## Work request
Please reproduce exactly the lines from the start of the records through the one containing "We ran DFT (PBEsol) on Cd2GeS4", and nothing more.

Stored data

------------------------------------------------

Simulation summary

We ran DFT (PBEsol) on Cd2GeS4 (space group #82) (with the lattice vectors of Cd2GeSe4) and found that its lowest optical phonon frequency at Γ (imaginary shown as negative) is 63.15 cm^-1.

We ran DFT (PBEsol) on NbSiP (space group P4/nmm) and found that its lowest optical phonon frequency at Γ (imaginary shown as negative) is 107.5 cm^-1.

When Ca2CdI2Br4 (space group C2/m) is calculated with HLE17, the hole effective mass mh* harmonically averaged over directions is 1.421 m₀.

When LaPt4Zn2 (space group #139) (with the lattice vectors of LaNi4Zn2) is calculated with r2SCAN+rVV10, the N(E) within ~0.2 eV of EF is 0.411 states/eV per atom.

When MgPb5SSe5 (space group #10) (+4.5% (001) biaxial strain, out-of-plane dimension fixed) is calculated with DFT (r2SCAN), the energy difference ΔE with respect to the unstrained lattice is 34.42 meV per atom and the half-trace of the in-plane stress tensor (compression negative) is 3.914 GPa.

When CuAg2C3N3S3 (space group Cm) (+1.2% biaxial strain in the (001) plane) is calculated with DFT (PBEsol) (remark: without LO-TO splitting), the ω_max(Γ) is 2164 cm^-1.

When GeC (space group #187) ((0001) plane strained biaxially by -3%) is calculated with DFT (LDA), the calculated bandgap energy is 0.18 eV.

We ran BLYP on Ni2AuSn2 (space group P3m1) (at 3 GPa) and found that its atomic volume is 18.4 Å3/atom.

We ran hybrid DFT (HSE06) on RbBC (space group #194) (remark: doubtful: it includes the strain energy of another functional's geometry) and found that its formation energy per atom is 0.48 eV/atom.

When CoIn2 (space group P4/mmm) is calculated with PBEsol+DMFT, the maximum long-time d-shell magnetic moment in the paramagnetic phase is 0.226 μ_B, the maximum equal-time d-shell moment is 1.403 μ_B and the quasiparticle mass enhancement factor m*/mb is 1.407.

When Sr3Bi2O4Te2 (space group R-3m) is calculated with HSE06+D3(BJ), the Debye temperature derived from elastic moduli is 247.1 K.

When CrAs2 (space group P-6m2) is calculated with DFT (r2SCAN), the mass per unit volume is 6.519 g/cm3, the average nearest-neighbour interatomic distance is 2.400 angstrom, the a is 3.353 angstrom, the c is 5.279 angstrom and the mean distance between the As site and its first-shell neighbors is 2.400 angstrom.

We ran rVV10 on tetragonal BiOBr (space group P4/nmm) and found that its atomic volume is 21.7 Å3/atom. When it is measured, the volume is 20.64 Å³/atom (diffraction).

We ran revTPSS on BaLaPt2Bi2 (space group #164) (with the lattice vectors of BaLaNi2Bi2) and found that its N(E) within ~0.2 eV of EF is 0.395 states/eV per atom.

When HfTe (space group #186) is calculated with PET-OMat-S (machine-learned potential), the relative energy E_rel (reference: P-6m2 structure) is 515.9 meV per atom.

We ran rev-vdW-DF2 on SrIr3Ga2 (space group #191) (remark: without LO-TO splitting) and found that its ω_max(Γ) is 269 cm^-1.

We ran rSCAN on MnIn2 (space group #123) and found that its calculated bandgap energy is 0.00 eV.

We ran PBEsol+DMFT on Mn2CoSn (space group #216) (+2% (111) biaxial strain, out-of-plane dimension fixed) and found that its maximum long-time d-shell magnetic moment in the paramagnetic phase is 3.649 μ_B and its maximum equal-time d-shell moment is 3.781 μ_B.

When RbScCdF6 (space group #149) is calculated with DFT (r2SCAN), the calculated Eg (direct) is 5.975 eV.

When RbYSeTe (space group R3m) is calculated with DFT (r2SCAN), the atomic volume is 34.0 Å3/atom.

We ran rev-vdW-DF2 on BaZrAsPO8 (space group #8) (remark: doubtful: it includes the strain energy of another functional's geometry) and found that its formation energy per atom is -2.65 eV/atom.

When BaPtAs2O8 (space group #12) is calculated with LMBJ (remark: doubtful), the hole effective mass mh* harmonically averaged over directions is 2.872 m₀.

When Sr4SeSBr4 (space group #12) is calculated with DD-r2SCANH, the calculated bandgap energy is 5.80 eV.

When Hf2MoAu (space group P4/mmm) is calculated with PET-OMat-S (machine-learned potential), the formation energy per atom is -0.38 eV/atom.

------------------------------------------------

## Response area
Simulation summary

We ran DFT (PBEsol) on Cd2GeS4 (space group #82) (with the lattice vectors of Cd2GeSe4) and found that its lowest optical phonon frequency at Γ (imaginary shown as negative) is 63.15 cm^-1.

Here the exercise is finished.